Let $(S,d_S)$ and $(T,d_T)$ be two metric spaces with $T$ complete and suppose that a mapping $f:A\subseteq S\to T$ is uniformly continuous on its domain. I want to show that $f$ can be uniquely extended to the closure $\overline{A}$ with the extension uniformly continuous on $\overline{A}$.
Actually, this is a homework exercise from my introductory-analysis class, and before this exercise, several subsidiary questions had been deployed so I kind of cracked this question. For example, with every $x\in\overline{A}$, there comes a sequence $\{x_n\}_{n=1}^\infty$ in $A$ s.t. $x_n\to x$. This sequence is mapped to a Cauchy sequence $\{f(x_n)\}_{n=1}^\infty$ since $f$ is uniformly continuous on $A$. Then, thanks to completeness of $T$, we are assured of convergence of this Cauchy sequence, and hence able to designate the limit to be the value of a newborn $g:\overline{A}\to T$ at $x$. This $g$ will be the desired extension once we justify the following claims.

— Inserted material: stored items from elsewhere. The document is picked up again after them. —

1. bare NiAl(110), recoil ejection of Al from the surface, kick along the outward normal to the Al atom, which has 6 Al-Ni and 4 Al-Al bonds to the surface and is outermost, 0.92 nm² cell at 0 K, one trajectory after a recoil of 6.623 eV: r²SCAN molecular dynamics strongest attractive force pulling the aluminum atom back towards the surface 2.17 eV/Å, outward normal displacement of Al at peak force 1.34 angstrom, angle between the flight direction and the surface normal as the Al comes clear 0 deg, parallel kinetic energy E_∥ of Al on clearing the surface 0.00 eV, instantaneous kinetic energy of the substrate atoms as the Al breaks clear 0.06 eV, max atomic displacement (slab atoms, at the time of Al escape) 0.08 angstrom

Calculations on a Zn atom (neighbours O at 1.89 and 1.98 Å; H at 1.69 and 1.73 Å; nearest metal Zn at 2.95 Å; 1.69 Å from the defect) at an O vacancy holding two H (charge 0; as two H on metals; the missing O was bonded to 1 Ga and 2 Zn; nearest metals Zn at 1.7 Å, Ga at 2.2 Å, Zn at 2.6 Å, Zn at 3.3 Å and Ga at 3.7 Å) in a-InGaZnO4 (low density, 5.53 g/cc) with LAK on r²SCAN geometries (remark: such values missed their lab check; a learned potential made the glass; includes a lasting rearrangement of the glass) yield a quadrupole coupling C_Q of ⁶⁷Zn of 16.6 MHz and a field-gradient asymmetry η of 0.54.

First-principles data

When a (11-20)-oriented ordered In0.5Ga0.5P0.75As0.25 surface in P3m1 (8.0 Å thick film) is calculated with PBEsol, the electron affinity is 3.8 eV. We ran HISS on a sheet of GeAsSe in C2/m (5 layers) and found that its electron affinity is 4.0 eV. We ran HISS on the (100) surface of PdF4 in Fdd2 (6.9 Å film) and found that its electron affinity is 8.8 eV. We ran LDA on a (010)-oriented Ga2BP3 surface in Cm (16.3 Å thick film) and found that its electron affinity is 5.1 eV. When the (010) surface of Zn3SSe2 in Cc (5.9 Å film) is calculated with HISS, the electron affinity is 3.2 eV. We ran sX-LDA on the (100) surface of Ga5As4Sb in I-4 (9.1 Å film) and found that its electron affinity is 3.8 eV. We ran r2SCAN+rVV10 on a S atom occupying an O lattice site in a sheet of nickel dioxide (NiO2) (substituted fraction x = 1/24) (remark: doubtful) and found that its electron affinity is 6.6 eV. When a (001)-oriented W2RuSe4 surface in P-1 (13.4 Å thick film) is calculated with HSE06, the electron affinity is 4.4 eV. We ran EV93 on a (100)-oriented PtSiS surface in Pca2_1 (5.8 Å thick film) and found that its electron affinity is 3.8 eV. We ran r2SCAN on a (100)-oriented ordered CdS0.4Se0.6 surface in I-4m2 (4.2 Å thick film) and found that its electron affinity is 3.7 eV. When a two-dimensional structure of diindium pentatelluride(II) in C2/c (layer count 2) is calculated with vdW-DF-cx, the electron affinity is 4.3 eV. We ran r2SCAN+rVV10 on a two-dimensional structure of ScBiSb2Se6 in Cm (1-layer-thick film) (remark: doubtful) and found that its electron affinity is 4.4 eV. We ran HISS on a (010)-oriented AgCdInS3 surface in Cm (6.1 Å thick film) and found that its electron affinity is 4.0 eV. We ran TASK on a (111)-oriented fluorite ceria surface (12.5 Å thick film) and found that its electron affinity is 3.9 eV. Experiment gives CeO2 (Fm-3m) an electron affinity of 4 eV (from conduction band minimum versus vacuum). When the (11-20) surface of CaHgBr2 in R-3m (10.4 Å film) is calculated with r2SCAN+SOC, the electron affinity is 2.4 eV. We ran r2SCAN on a (010)-oriented LaO2 surface in C2/m (4.1 Å thick film) and found that its electron affinity is 0.9 eV.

{"formula": "amorphous InGaZnO4", "case": "Zn atom (neighbours O at 1.91, 1.98, 1.98 and 2.09 Å; nearest metal Zn at 2.98 Å; 2.79 Å from the defect) at interstitial H (charge +1; as a hydroxyl; nearest metals In at 2.4 Å, In at 2.7 Å, Zn at 2.8 Å, Ga at 2.8 Å and In at 2.9 Å)", "xc": "r2SCAN", "remark": "not checked against measurements; a learned potential made the glass; without the cell's charged background, about 0.2 eV higher per unit of positive charge; with the core hole its sign may differ", "initial-state Zn 1s core-level shift (CLS) from the mean Zn binding energy in the defect-free film [eV]": 0.09, "ΔE_B(Zn 1s, initial state) with respect to the same site in the defect-free cell [eV]": 0.51}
Computed values

When a scandium atom occupying a silicon lattice site (Sc_{Si}) in 3C-SiC (F-43m) is calculated with hybrid DFT (HSE06), the nearest-neighbour Sc–C distance, charge state 0 is 2.10 angstrom, the Sc dopant offset from the lattice site at q = 0 is 0.11 angstrom, the nearest-neighbour Sc–C distance, charge state -1 is 2.10 angstrom and the Sc dopant offset from the lattice site at q = -1 is 0.01 angstrom.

First-principles data

formula & symmetry & system & functional & remark & result \\
\hline
TiTaSi4(1 1 0) surface & F222, orthorhombic & 8.3 Å thick layer & DFT (PBE) & - & density of states within about 0.2 eV of the Fermi energy 0.555 states/eV per atom \\
Si2CGe(11-20) surface & P3m1, trigonal & 5.2 Å thick layer & DFT (PBEsol) & - & density of states within about 0.2 eV of the Fermi energy 0.503 states/eV per atom \\
PtCuSn2(10-10) surface & P-3m1, trigonal & 10.6 Å thick layer & DFT (LDA) & doubtful: the k-mesh, or the interpolation on it, may be too coarse & density of states within about 0.2 eV of the Fermi energy 0.469 states/eV per atom \\
iron palladium(11-20) surface & R-3m, rhombohedral & 6.7 Å thick layer & DFT (PBE) & - & density of states within about 0.2 eV of the Fermi energy 0.903 states/eV per atom; spin polarisation near the Fermi level -62.68 %; maximum site-projected spin moment 3.140 μ_B \\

First, we have to show that $g$ is well-defined. By this, I mean another sequence $\{x_n\}_{n=1}^\infty\subseteq A$ converging to $x$ does not yield a different limit of $\{f(x_n)\}_{n=1}^\infty$. After establishing this claim, we need to show that $g$ is uniformly continuous on its domain, which requires employing uniform continuity of $f$. Last but not least, we have to show that $g$ is the restriction of $f$ to $A$. This can be done by recalling that $f$ is a continuous mapping.

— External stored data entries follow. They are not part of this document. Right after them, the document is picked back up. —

Calculated properties

Q: What does G0W0@r²SCAN + r²SCAN relaxation energies give for Pt on Si's site in GeSi3 (P-4m2) (an ordered alloy, on the 1c site with 4 Si neighbours at a mean 2.36 Å) (remark: spin-orbit coupling matters here, and is left out; less sure for a partly filled d or f shell; a charge may not be stable; not converged with the cell's size; not checked against measurements)?
A: The (2+/+) double donor level above the valence band is -0.02 eV.

Task: estimate the HSE06 result for Sn substituting for B in free-standing single-layer h-BN (remark: such values missed their lab check).
Answer: (+/0) donor level above the valence band -0.35 eV, CTL (+1/0) w.r.t. vacuum -6.92 eV, acceptor ionization energy (0/-) 2.55 eV and CTL (0/-1) w.r.t. vacuum -4.02 eV

Q: What does r2SCAN give for silver incorporated on the silicon sublattice (Ag_Si) in 4H-silicon carbide (at the h site of Si, total magnetic moment 1 μ_B for q = -2 and 0 μ_B for q = -3, metastable configuration for q = -3) (remark: this method missed its lab check)?
A: The (2-/3-) triple acceptor level above the valence band is 2.22 eV and the (2-/3-) triple acceptor level below the conduction band is 0.38 eV.

Q: What does DD-r²SCAN give for an iridium interstitial defect (Ir_i) in beta-silicon nitride (charge-state-specific ground-state geometry) (remark: not checked against measurements)?
A: The acceptor ionization energy (0/-) is 4.01 eV, the pressure coefficient of the energy separation from the VBM up to the (0/-1) level is 1 meV/GPa and the d[EC − ε(0/-1)]/dP is 13 meV/GPa.

Q: What does DD-r²SCAN give for carbon incorporated on the oxygen sublattice (C_O) in monoclinic hafnium oxide (at the O site with 3 Hf neighbors (average distance 2.08 Å), spin moment 1 μB in the +5 charge state and 0 μB in the +4 charge state) (remark: it has rearranged away from the named sites; one charge is never the lowest (negative U))?
A: The (5+/4+) transition level above the valence band is 1.81 eV and the (5+/4+) transition level below the conduction band is 4.77 eV.

Q: What does r²SCAN+rVV10 with HSE06 band edges give for a fluorine interstitial defect (F_i) in hexagonal cadmium selenide (remark: a lower state may be missing; spin-orbit coupling matters here, and is left out; a charge may not be stable)?
A: The (+/-) transition level above the valence band is 0.10 eV and the (+/-) transition level below the conduction band is 1.49 eV.

Task: estimate the G0W0@r²SCAN + r²SCAN relaxation energies result for sulfur incorporated on the oxygen sublattice (S_O) in hafnium silicate (HfSiO4) (I4_1/amd, No. 141) (remark: a charge may not be stable; the host's gap may be too narrow; not converged with the cell's size; not checked against measurements).
Answer: (2+/+) double donor level above the valence band 2.15 eV

Task: estimate the r²SCAN+rVV10 with HSE06 band edges result for B on Mo's site in 2H-MoSe2 (P63/mmc) (remark: a charge may not be stable; a lower state may be missing; this method missed its lab check).
Answer: (-/2-) double acceptor level above the valence band 1.10 eV and (-/2-) double acceptor level below the conduction band 0.29 eV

So far, I've been able to resolve all the doubts about the claims mentioned above, but as indicated in the first paragraph, I fail to explain why a uniformly continuous extension of $f$ to $\overline{A}$ is unique. Does anyone have an idea? Thank you.
Best Answer
Uniqueness (Alternative)
Suppose $f_1, f_2$ be two uniform extension of $f$ on $\overline{A}$
Then $f_1=f=f_2$ on $A$
Let $D=\{x\in \overline{A} : f_1(x) =f_2(x) \}$
Then clearly $D$ is a closed set i.e $\overline{D}=D$ (the set of all points where two continuous map agrees is a closed set, provided the target space is Hausdorff.)
$ A\subset D\subset \overline{A}$
Then $\overline{A}\subset\overline{ D}\subset \overline{A}$
Implies $\overline{A}\subset{ D}\subset \overline{A}$
Hence $D=\overline{A}$ , implies $f_1=f_2$ on $\overline{A}$.